We lost our house in November. The insulation was that of a cardboard box with holes poked through and the window panes were welcome mats for intruding bugs and insects. Hot running water had been as extinct from the pipes as a dishwasher in the kitchen. Structurally speaking, we didn’t lose much. But the bills were paid and a bedroom existed for each of us three, a circumstance unheard-of for a Chapin household. My poppies bloomed in the front yard and our friends knew where to find us.
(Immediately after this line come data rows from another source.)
Reported measurements

In the laboratory, MoCl3 (C2/m, powder, 300 K) shows a unit cell of a = 6.11 Å, b = 9.78 Å, c = 6.31 Å. According to lab measurements, Ba3Lu4O9 (R3) has a unit cell of a = 6.03 Å, c = 24.75 Å, 16.2 Å³ per atom. According to lab measurements, TmMn6GaGe5 (P6/mmm) has a unit cell of a = 5.18 Å, c = 8.16 Å. According to lab measurements, SrWO4 (I41/a, powder) has a unit cell of c = 11.93 Å.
Measured properties

Al (500 K) by measurement -> density 2.656 g/cm³
BN (R3m, rhombohedral) by measurement -> density 2.276 g/cm³
Rh3Al by measurement -> density 10.089 g/cm³
Pt (fcc, 293 K) by measurement -> density 21.45 g/cm³
K6Sn2Se6 (monoclinic, X-ray density, 203 K) by measurement -> density 3.395 g/cm³
Rh2Te5 by measurement -> density 8.43 g/cm³
Li3GaN2 (antifluorite type) by measurement -> density 3.35 g/cm³
PdP2 by measurement -> density 5.638 g/cm³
[lab-measured] Si (highest experimental value, Hall, 77 K): electron mobility = 19000 cm²/(V s)
[lab-measured] GaSb (n-type, doped with Se or Te, 300 K): electron mobility = 4000 cm²/(V s)
[lab-measured] KBr (50 K): electron mobility = 750 cm²/(V s)
[lab-measured] Zn57Mg34Y9 (quasicrystal, low-temperature limit, single-band analysis, Hall): electron mobility = 19.6 cm²/(V s)
[lab-measured] HgS (P3221, α, along c): electron mobility = 45 cm²/(V s)
[lab-measured] InP (semi-insulating, Fe doped, Czochralski wafer): electron mobility = 4000 cm²/(V s)
[lab-measured] InAs (largest measured, nearly pure, 300 K): electron mobility = 33000 cm²/(V s)
[lab-measured] Hg0.775Cd0.225Te (film, 3.7e+14 carriers per cm³, n-type, Hg-annealed epilayer, Hall, 77 K): electron mobility = 111000 cm²/(V s)
[lab-measured] V2O5 (along c, Hall, 328 K): electron mobility = 0.035 cm²/(V s)
[lab-measured] Bi2Te3 (film, (015)-oriented film, in-plane, approximate value, 298 K): electron mobility = 20 cm²/(V s)
[lab-measured] GaAs (7e+14 carriers per cm³, n-type, vapour phase grown, 300 K): electron mobility = 8600 cm²/(V s)
[lab-measured] ZnO (film, 4e+15 carriers per cm³, Sb-doped, 2 at.% Sb target, 2e-2 mbar O2, Hall, 298 K): electron mobility = 38.58 cm²/(V s)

Eventually, even my dad’s new and glamorous management position at the International House of Pancakes wasn’t enough to pay our neighbor’s utilities on top of our own, or a lawyer to remove the unlawful eviction from our rental history. The landlord was a dentist, and he took our sense of stability through gritted teeth.
Couch hopping and car living has taught me a few things. You can’t buy warm meals with EBT. A coffee shop downtown will give me their bathroom key without making me buy something first. A bed has a flexible definition. While my dad sleeps somewhere in Olympia on a declined car seat headrest, I’m in my own parked car or a pile of blankets on the floor of various acquaintances’ homes trying to do the same. My sister’s name lights up my phone screen to assure me she’s safe at a friend’s house I’ve never heard of.
Before you know what makes a home, you have to live without one.
A house is a shower. A bowl of fruit on a kitchen counter. Dry clothes and warm towels. Pillows with cases and blankets without mold. A room temperature never below 60 degrees. Roof and walls; tangible and constant.
It’s April and my body and mind feels unrecognizable from it’s condition last fall. I can tell when desperation creeps out from my eyes, pity from others has become a survival mechanism I never wanted to reach for. It’s hard not feeling like a guest to the universe, roots untethered and cut shallow.
But twice a month, we meet at IHOP and gift each other the old sense of belonging we used to take for granted. Cheap pancakes stacked between the faces I want to keep familiar.
Conversation starts with our distance, nostalgia, and chronic body odor, but half an hour passes and we laugh louder than our table can contain and our food goes untouched to leave space for words in our mouths. I can see the color come back into each pair of our cheeks and eyes, and I remember.
A house is how you stay alive, but a home is where you know you are.